| For the first time in living memory, there is a super majority in the California legislature. What can we do with this majority to improve life for Californians? We've discussed some issues, but there is one we should consider:
Changing the legislature.
It may take a ballot proposition, or even a new Constitution, but the current California legislature is poorly suited to meeting the needs of a state of 37 million people. We currently have a bicameral legislature with a 40 person state senate and an 80 person state assembly. This results in state senate districts larger than Congressional districts; and this can make it difficult for one to know and influence one's representative to the state government.
|The answer, it seems to me, is a larger state legislature. While there is a long history of bicameral legislatures, a unicameral legislature is not out of the question -- but one where one sets the district sizes to no more than one legislator for every 50,000 Californians. That would result in a legislature with 746 representatives.
Keeping districts small would mean better representation, each legislator has a much smaller constituency to get to know, and can meet anyone interested in making a case.
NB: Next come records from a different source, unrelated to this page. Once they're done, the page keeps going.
Computed values

the 180° domain wall on (31-40) in wurtzite CuI, an IDB* with a kink every 3½ cells, whose step moves those kinks | HSE06 on r2SCAN+rVV10 geometries (remark: not checked against measurements; a lower form on the path isn't counted) | domain wall formation energy per unit area 82.8 mJ/m² | activation energy per unit area for moving the entire domain wall one step 19.3 mJ/m²
(11-20)-oriented 180° domain wall in Ga0.933Sc0.067N with the wurtzite structure, the armchair inversion boundary, one random arrangement of 240 sites | LDA on r2SCAN+rVV10 geometries (remark: not checked against measurements) | domain wall formation energy per unit area 365 mJ/m² | average domain wall migration barrier per unit area for a one-step advance of a flat wall 304 mJ/m²
the 180° domain wall on (10-10) in wurtzite GaN, the zigzag inversion boundary IDB*, at +1% biaxial strain across the polar axis | LDA on r2SCAN+rVV10 geometries (remark: not checked against measurements) | domain wall formation energy per unit area 328.4 mJ/m² | activation energy per unit area for moving the entire domain wall one step 522.1 mJ/m²
(100) 180° domain wall in orthorhombic Pca21 ZrO2, with the tetragonal pattern kept and the polar layers in register, strained across the polar axis by +1.5% along a and 0% along b | PBEsol (remark: not checked against measurements) | domain wall formation energy per unit area 190.9 mJ/m² | DW motion barrier for a uniform one-step displacement of the whole wall, O confined to its cation tetrahedron 83.0 mJ/m² | change in polarization across the wall, with oxygen staying in its cation tetrahedron 103.1 μC cm⁻²
(10-10)-oriented 180° domain wall in Ga0.630Sc0.370N with the wurtzite structure, the zigzag inversion boundary IDB*, one random arrangement of 216 sites | LDA on r2SCAN+rVV10 geometries (remark: not checked against measurements) | domain wall formation energy per unit area 193 mJ/m² | average domain wall migration barrier per unit area for a one-step advance of a flat wall 301 mJ/m²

It will need less money (and perhaps more hand shaking) to get elected, you will not need to make as many expensive media buys. Less money should mean less outside influence, and less chance of corruption. It will mean less dependency on corporate donations.
While 746 may seem large, it is not unprecedented. The European Union is 754, and the British Parliament is 650, with an upper house of 786. New Hampshire has a state legislature with 400 members -- one for every 3000 people.
Operating such a legislature may require significant changes. I'd suggest that the full assembly meet weekly solely to conduct up and down voting on legislation, the other four days of the week the legislature breaks into committees with specific expertise, where all debate is handled, and only on approval of the committee is the legislation referred to the whole assembly for voting. It will be up to the assembly to determine the committees, their membership, and to refer what legislation where; these committees will ideally be the composed of members with the necessary knowledge of topics to debate intelligently. For example, assembly members from farming communities can better understand farming issues; Silicon Valley for technology, etc.
Obviously, legislators may serve on multiple committees; there are thirty standing committees in the legislature at present.
The up and down vote in the complete assembly could include a report from the majority of the committee referring the legislation, and a report from the minority, to bring the issues to the attention of all the assembly members.
The key to this function is the capping of district sizes, not legislature membership numbers.